Optimizing the Endmembers Using Volume Invariant Constrained Model.

The linear mixture model (LMM) plays a crucial role in the spectral unmixing of hyperspectral data. Under the assumption of LMM, the solution with the minimum reconstruction error is considered to be the ideal endmember. However, for practical hyperspectral data sets, endmembers that enclose all the pixels are physically meaningless due to the effect of noise. Therefore, in many cases, it is not sufficient to consider only the reconstruction error, some constraints (for instance, volume constraint) need to be added to the endmembers.

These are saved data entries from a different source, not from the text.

First-principles data

Crystal	Symmetry	System	lab value	Functional	Result
Se (selenium)	Pm-3m	-	-	PBE+D3(BJ)	electronic density of states near the Fermi level (within about 0.2 eV) 0.480 states/eV per atom; mean carrier speed at the Fermi energy 16.32 10⁵ m/s
MoSe2Te2Ti	P-6m2	-1.6% isotropic strain within the (0001) plane	-	PBE+D3(BJ)	a 3.354 angstrom; unit-cell parameter c 13.44 angstrom; crystal density 7.064 g/cm³; mean NN distance 2.643 angstrom; minimum distance from Ti to its nearest neighbors 2.742 angstrom; distance from titanium to the furthest atom in its first coordination sphere 2.742 angstrom
delta-AuSn	P63/mmc	-	-	PBE+D3(BJ)	electronic density of states near the Fermi level (within about 0.2 eV) 0.324 states/eV per atom; mean carrier speed at the Fermi energy 11.39 10⁵ m/s
Al3C5Zr3	P6_3/mmc	-	a = 3.347, c = 27.642 Å (powder, X-ray diffraction), density 5.02 g/cm³ (ceramic)	DFT (PBEsol)	a 3.335 angstrom; unit-cell parameter c 27.47 angstrom; crystal density 5.205 g/cm³; mean NN distance 2.137 angstrom; minimum distance from C to its nearest neighbors 1.925 angstrom; distance from carbon to the furthest atom in its first coordination sphere 2.362 angstrom
Cd2O7Re2	Fd-3m	-	volume 12.13 Å³/atom (diffraction)	DFT (PBEsol)	volume per atom 12.3 Å3/atom
HfO8SiSn2	Cmm2	-	-	DFT (PBEsol)	conduction-band effective mass 0.31 m_0
NbSi2Y	Pmn2_1	-	-	DFT (PBE)	theoretical band gap 0.00 eV
Mo3S3Se5W	P3m1	+2.4% isotropic strain within the (0001) plane	-	PBE+D3(BJ)	perpendicular strain ε⊥ along the (0001) normal -0.875 %
MgHfTa2O8	P2	-	-	DFT (PBEsol)	avg. NN distance at the Hf site (6 neighbors) 2.080 angstrom
Mg2TiO4 (magnesium orthotitanate)	Fd-3m	using the Mg2SiO4 cell parameters	-	AM05	directionally averaged hole effective mass (harmonic mean) 1.843 m_0
AgCsF2	P4/mmm	-	-	revPBE	directionally averaged hole effective mass (harmonic mean) 1.804 m_0
CdO (cadmium oxide)	Fm-3m	-	volume 12.94 Å³/atom (diffraction)	MACE-MPA-0 (machine-learned potential)	volume per atom 13.6 Å3/atom
Co2IrRu	C2/m	[010] axis strained by +1.6%, remaining dimensions unchanged	-	PET-OMat-S (machine-learned potential)	E_strain 4.293 meV atom⁻¹; σ (uniaxial, tension positive) 6.595 GPa
Ag2NbO6Ta	R-3	-	-	WC	volume per atom 12.0 Å3/atom
SrRuO3 (SRO)	I4/mcm	+0.5% isotropic strain within the (001) plane	unstrained SrRuO3 (Pnma): ordered moment 1.4 μB (for Ru, neutron powder diffraction)	DFT (PBEsol)	electronic density of states near the Fermi level (within about 0.2 eV) 0.560 states/eV per atom; spin polarisation of the electronic states near the Fermi level -18.51 %; largest local magnetic moment (spin contribution) 0.837 μB; E_strain 0.604 meV atom⁻¹; ⟨σ∥⟩ (tension positive) 1.469 GPa
zinc-blende aluminum phosphide	F-43m	uniaxially strained by +0.8% along [110]	unstrained AlP (cubic, F-43m): density 2.4 g/cm³ (300 K)	DFT (PBEsol)	crystal density 2.346 g/cm³; mean NN distance 2.368 angstrom; minimum distance from Al to its nearest neighbors 2.368 angstrom; distance from aluminum to the furthest atom in its first coordination sphere 2.373 angstrom; mean lateral strain ε_lat -0.212 %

First-principles data

PET-MAD-S 1.6+D3(BJ) (machine-learned potential) gives SiSn (P63mc) (at 1 GPa) a volume per atom of 26.6 Å³/atom.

Computed values

compound & space group & functional & result \\
\hline
Zr₆ZnO & P-1 & DFT (r2SCAN) & elastic tensor component C44 58.9 GPa; elastic tensor component C55 38.6 GPa; elastic tensor component C66 46.9 GPa; elastic tensor component C14 -8.6 GPa; elastic tensor component C15 -7.9 GPa; elastic tensor component C16 9.3 GPa \\
Ba₃PtO₄ & I4/mmm & DFT (r2SCAN) & elastic tensor component C11 209 GPa; elastic tensor component C12 120 GPa; elastic tensor component C13 31.7 GPa; elastic tensor component C33 116 GPa; elastic tensor component C44 10.8 GPa; elastic tensor component C66 87.2 GPa \\
Mg₂AlTaN₄ & Pmn2₁ & DFT (r2SCAN) & elastic tensor component C44 85.3 GPa; elastic tensor component C55 84.3 GPa; elastic tensor component C66 61.0 GPa \\
SrNiCuIn & R3m & DFT (r2SCAN) & elastic tensor component C11 134 GPa; elastic tensor component C12 68.9 GPa; elastic tensor component C13 18.5 GPa; elastic tensor component C33 78.6 GPa; elastic tensor component C44 13.7 GPa; elastic tensor component C14 -2.0 GPa \\
Zr₅Sn₃B & P6₃/mcm & DFT (r2SCAN) & elastic tensor component C11 231 GPa; elastic tensor component C12 72.8 GPa; elastic tensor component C13 54.8 GPa; elastic tensor component C33 220 GPa; elastic tensor component C44 82.0 GPa \\
Y₂Ni₂In₃ & C2/m & DFT (r2SCAN) & elastic tensor component C11 117 GPa; elastic tensor component C12 72.7 GPa; elastic tensor component C13 66.3 GPa; elastic tensor component C22 122 GPa; elastic tensor component C23 77.3 GPa; elastic tensor component C33 128 GPa \\
Cs2Tl2PtO6 & C2/m & DFT (r2SCAN) & elastic tensor component C46 4.4 GPa \\
Rb₆Sn₅I₆F₁₀ & C2/m & r2SCAN+rVV10 & elastic tensor component C11 26.5 GPa; elastic tensor component C12 17.0 GPa; elastic tensor component C13 14.8 GPa; elastic tensor component C22 37.5 GPa; elastic tensor component C23 9.9 GPa; elastic tensor component C33 28.5 GPa \\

The two terms can be considered as serving two forces: minimizing the reconstruction error forces the endmembers to move outward and thus enlarges the volume of the simplex while the endmember constraint acts in the opposite direction by driving the endmembers to move inward so as to constrain the volume to be smaller. Many existing methods obtain their solution just by balancing the two contradictory forces. The solution acquired in this way can not only minimize the reconstruction error but also be physically meaningful. Interestingly, we find, in this paper, that the two forces are not completely contradictory with each other, and the reconstruction error can be further reduced without changing the volume of the simplex. And more interestingly, our method can further optimize the solution provided by all the endmember extraction methods (both endmember selection methods and endmember generation methods). After optimization, the final endmembers outperform the initial solution in terms of reconstruction error as well as accuracy. The experiments on simulated and real hyperspectral data verify the validation of our method.